Personally, I vastly prefer autotools, both as a user and developer. When I got to the point I needed some kind of build system, I found autotools much easier to learn than cmake.

As user, I find the experience with autotools to be much nicer as well. For whatever reason, the interface just seems more intuitive. I mean, ./configure --help will tell you basically all you need to know. An underappreciated bonus is that you don't have to install more stuff just to __build__ some program you might not even want. I've run into more than one project that required a specific version of cmake, which as luck would have it, was not the version packaged with my distro. This leaves you either building another cmake first or finding a tool/library that isn't so persnickety.

Given the choice between trying a project that uses CMake or or autools, I'll choose the autotools based project every time.

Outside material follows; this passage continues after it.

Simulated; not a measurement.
{"formula": "Bi4Se3S3", "space_group": "Pmc2_1", "property": "orbital make-up of the electronic states", "method": {"name": "r²SCAN+rVV10, with Löwdin's projections of the states", "program": "our DFT code", "known_error": "In our tests on 61 crystals, our DFT code and VASP agreed within 0.05 eV on a centre and 1 point on a share nine times in ten, but another choice of orbitals often changes a share by 10 to 60% of itself, and typically moves a centre by 0.1 eV, or by 0.3 for an early metal's d and 0.7 for a metal's p."}, "notes": ["Our DFT code projects the states on free atoms' orbitals, made orthogonal by Löwdin's method, and our own script averages over energy, so counts and shares are approximate.", "A shell's centre is the mean energy of the middle 80% of its filled states, over all its element's atoms, and its marks are the means around their 10% and 90% points. Its count includes its share of the bonds, so a formally empty shell has one too.", "Energies are from the valence-band top, and states are counted down to −17 eV. A shell may have gaps between its marks, so its centre is a mean and needn't be a level. Weight in a distant band can pull a mark far out, and the centre too.", "The shares of the highest filled and the lowest empty state are means over any states that are degenerate with them. Those within 0.3 eV can differ, since a flatter band nearby can outweigh that state.", "The rest of the states lies in shells that aren't named, such as most elements' outer s, or in no orbital, as between the atoms.", "These states are calculated without spin–orbit coupling, which would split Bi 6p and Se 4p.", "The remaining notes are on the crystal's structure and ground state.", "Without spin–orbit coupling, the gap in r²SCAN+rVV10 of a compound of Pb, Bi or Po can be far wider than the real one, as it is in PbTe and Bi₂Te₃.", "With spin–orbit coupling a gap in r²SCAN+rVV10 is usually too narrow, so it needn't be nearer the real one than the gap without."], "values": {"filled_shells": {"Bi 6s": {"electrons_per_atom": 1.9, "centre_eV": -10.05, "lower_mark_eV": -13.5, "upper_mark_eV": -3.7}, "Bi 6p": {"electrons_per_atom": 2.3, "centre_eV": null, "lower_mark_eV": null, "upper_mark_eV": -1.5}, "Se 4p": {"electrons_per_atom": 4.5, "centre_eV": -1.99, "lower_mark_eV": -5.0, "upper_mark_eV": -0.5}, "S 3p": {"electrons_per_atom": 4.7, "centre_eV": -2.16, "lower_mark_eV": -4.9, "upper_mark_eV": -0.5}}, "shares_within_0.3_eV_of_the_valence_band_top_percent": {"Se 4p": 45, "S 3p": 40, "Bi 6s": 8, "Bi 6p": 4, "the rest": 2}, "shares_within_0.3_eV_of_the_conduction_band_bottom_percent": {"Bi 6p": 65, "S 3p": 9, "Se 4p": 8, "Bi 6s": 1, "the rest": 16}, "shares_of_the_highest_filled_state_percent": {"Se 4p": 47, "S 3p": 40, "Bi 6s": 8, "Bi 6p": 3, "the rest": 2}, "shares_of_the_lowest_empty_state_percent": {"Bi 6p": 65, "S 3p": 8, "Se 4p": 8, "Bi 6s": 1, "the rest": 19}}, "structure": {"cell": {"a": 4.062, "b": 11.312, "c": 11.572}, "sites": [["Bi", "2a", 0, 0.0877, 0], ["Bi", "2a", 0, 0.2911, 0.3265], ["Bi", "2b", 0.5, 0.2114, 0.6505], ["Bi", "2b", 0.5, 0.4215, 0.9702], ["Se", "2a", 0, 0.0469, 0.7099], ["Se", "2a", 0, 0.3846, 0.5433], ["Se", "2b", 0.5, 0.1177, 0.4337], ["S", "2a", 0, 0.3075, 0.8651], ["S", "2b", 0.5, 0.1991, 0.1063], ["S", "2b", 0.5, 0.4456, 0.2738]], "relaxed_in": "r²SCAN+rVV10", "starting_structure": "a calculated one from the Materials Project"}, "ground_state": {"method": "r²SCAN+rVV10", "program": "our DFT code", "energy_above_hull_meV_per_atom": 11, "magnetic_order": "none"}, "notes_on_the_results": {"notes": ["Part of Bi 6p lies far down, among the s bands, which pull its lower mark down to −11.3 eV, and can pull its centre too, which comes out at −3.84 eV, so neither is given as a value."]}, "run_times": {"this_property": ["Our DFT code, r²SCAN+rVV10 single point with density of states (20 atoms, 54 k-points, 350-point k-mesh for the density of states): 79 s on 16 vCPUs (AMD EPYC)."]}}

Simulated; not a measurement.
{"formula": "SrCa5S6", "space_group": "C2/m", "property": "point defect", "of": {"defect": "Sr on Ca's site", "site": ["Ca", "4g", 0, 0.3331, 0]}, "method": {"name": "HSE06 supercell at one k-point, with the atoms held where r²SCAN left them after a search in PBEsol, and corrected for its size", "program": "VASP 6.6.1, with our DFT code for the band gap and the permittivities, and pydefect 0.10.1 for the correction"}, "notes": ["Charges from +2 to −2 were calculated, in a supercell of 48 atoms whose images lie 10.8 Å apart. There, at one mean-value k-point, away from Γ, VASP relaxed 19 defect structures with PBEsol, and then, with r²SCAN, the best at each charge that the defect held. A relaxation stops, often at its first step in the second functional, once it is predicted to gain under 4 meV more in the first or 8 meV in the second, and that gain is counted. One that runs out of steps may have up to 50 meV left. The size correction (after Kumagai and Oba) uses a static permittivity of 11.0. Of three sites it is on the one that is lowest at a charge of 0, by 0.04 and 0.04 eV in PBEsol. Its other charges were started only there, and on another site its levels may differ.", "VASP then ran HSE06 on one of the defect's structures and on the perfect cell, with the atoms held. Those are the states that were stable in r²SCAN or might become so, and the hybrid hasn't tested any other charge. The valence-band top is the perfect cell's highest level, moved by r²SCAN's step from its k-point to the true top, and the gap of 3.4 eV is HSE06's by our DFT code.", "An electron that might trap itself beside it wasn't sought. Only the nearest neighbours are listed, so longer bonds may be left out.", "The remaining notes are on the crystal's structure and ground state.", "The gap in r²SCAN is typically 20 to 30% too narrow, by our tests."], "caution": "Some of these results are doubtful; see the notes after them.", "structure": {"cell": {"a": 7.053, "b": 12.215, "c": 7.05, "beta": 109.49}, "sites": [["Sr", "2a", 0, 0, 0], ["Ca", "2d", 0, 0.5, 0.5], ["Ca", "4g", 0, 0.3331, 0], ["Ca", "4h", 0, 0.1664, 0.5], ["S", "4i", 0.2561, 0, 0.7447], ["S", "8j", 0.2446, 0.3294, 0.746]], "relaxed_in": "r²SCAN", "starting_structure": "a calculated one from the Alexandria database"}, "values": {"host_band_gap_eV": 3.42, "stable_charges": [0], "transition_levels": []}, "ground_state": {"method": "r²SCAN", "program": "our DFT code", "energy_above_hull_meV_per_atom": 10, "magnetic_order": "none"}, "notes_on_the_results": {"notes": ["The defect is neutral at every Fermi level, with no level found in the gap. No positive state was found to be stable in the gap. No negative state was found to be stable in the gap.", "Counting from the valence-band top, the study from r²SCAN's energies, in the same gap, has no level in the gap.", "At a charge of 0, it has 6 S at 2.95 Å, where Ca had 6 S at 2.87 Å.", "HSE06 often makes so wide a gap too narrow, by a few tenths of an eV or, in the widest, by over 2 eV, so levels may lie further from one edge or both than is given, and one just inside the true gap may be missed."], "on_the_method": {"known_error": "This sort of defect wasn't checked systematically, but donors' levels deeper than 0.1 eV were 0.3 eV from measured ones on average, and anion vacancies' 0.5 eV."}}, "run_times": {"this_property": ["Our DFT code, r²SCAN single point (12 atoms, 36 k-points): 7 s on 4 vCPUs (AMD EPYC).", "Our DFT code, HSE06 single point with band energies (12 atoms, 36 k-points, bands at 1 k-point): 30 s on 16 vCPUs (AMD EPYC).", "Our DFT code, r²SCAN single point with band energies (12 atoms, 4×4×4 k-mesh, bands at 4 k-points): 8 s on 4 vCPUs (AMD EPYC).", "Our DFT code, r²SCAN DFPT Γ-point phonons, permittivity and Born charges with their ground state (12 atoms, 36 k-points, further k-points of its own for the field's response): 26 s on 16 vCPUs (AMD EPYC).", "pydefect, finite-size charge corrections, 15 runs: 2 to 4 s each on 4 vCPUs, summing to 50 s.", "Its runs, timed or not, include those on the perfect crystal, and the semilocal search for the defect's structures."]}}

> An underappreciated bonus is that you don't have to install more stuff just to __build__ some program you might not even want.

sorry what ? I remember hours in my younger years searching which Debian package provided autowhateverflavoroftheday.sh so that I could build $random internet project


> > An underappreciated bonus is that you don't have to install more stuff just to __build__ some program you might not even want.

> sorry what ? I remember hours in my younger years searching which Debian package provided autowhateverflavoroftheday.sh so that I could build $random internet project

The whole point of Autotools is that distributed source packages can be built by themselves, without requiring any part of Autotools to be installed. They build even on obscure systems that don't have any working version of Autotools.

If you have to install autoanything to build a random project that uses Autotools, either you are doing something wrong, or the project is using Autotools wrong, or maybe the Debian package is using Autotools wrong.

That said, I know what you mean. I've had to seek out a number of different versions of Autotools just to get some things to build. But that is because a lot of projects and/or distro packaging blatantly uses Autotools differently than it's was designed to be used. I don't think Autotools should be blamed for this.


The portability is a very nice feature of autotools, but that distinction between developer sources and distributed sources it was designed around isn't as clear cut or widespread as it used to be. If I start a new C/C++ project today, chances are I expect users to be building from the git repo or a snapshot of it, rather than a semi-cooked tarball.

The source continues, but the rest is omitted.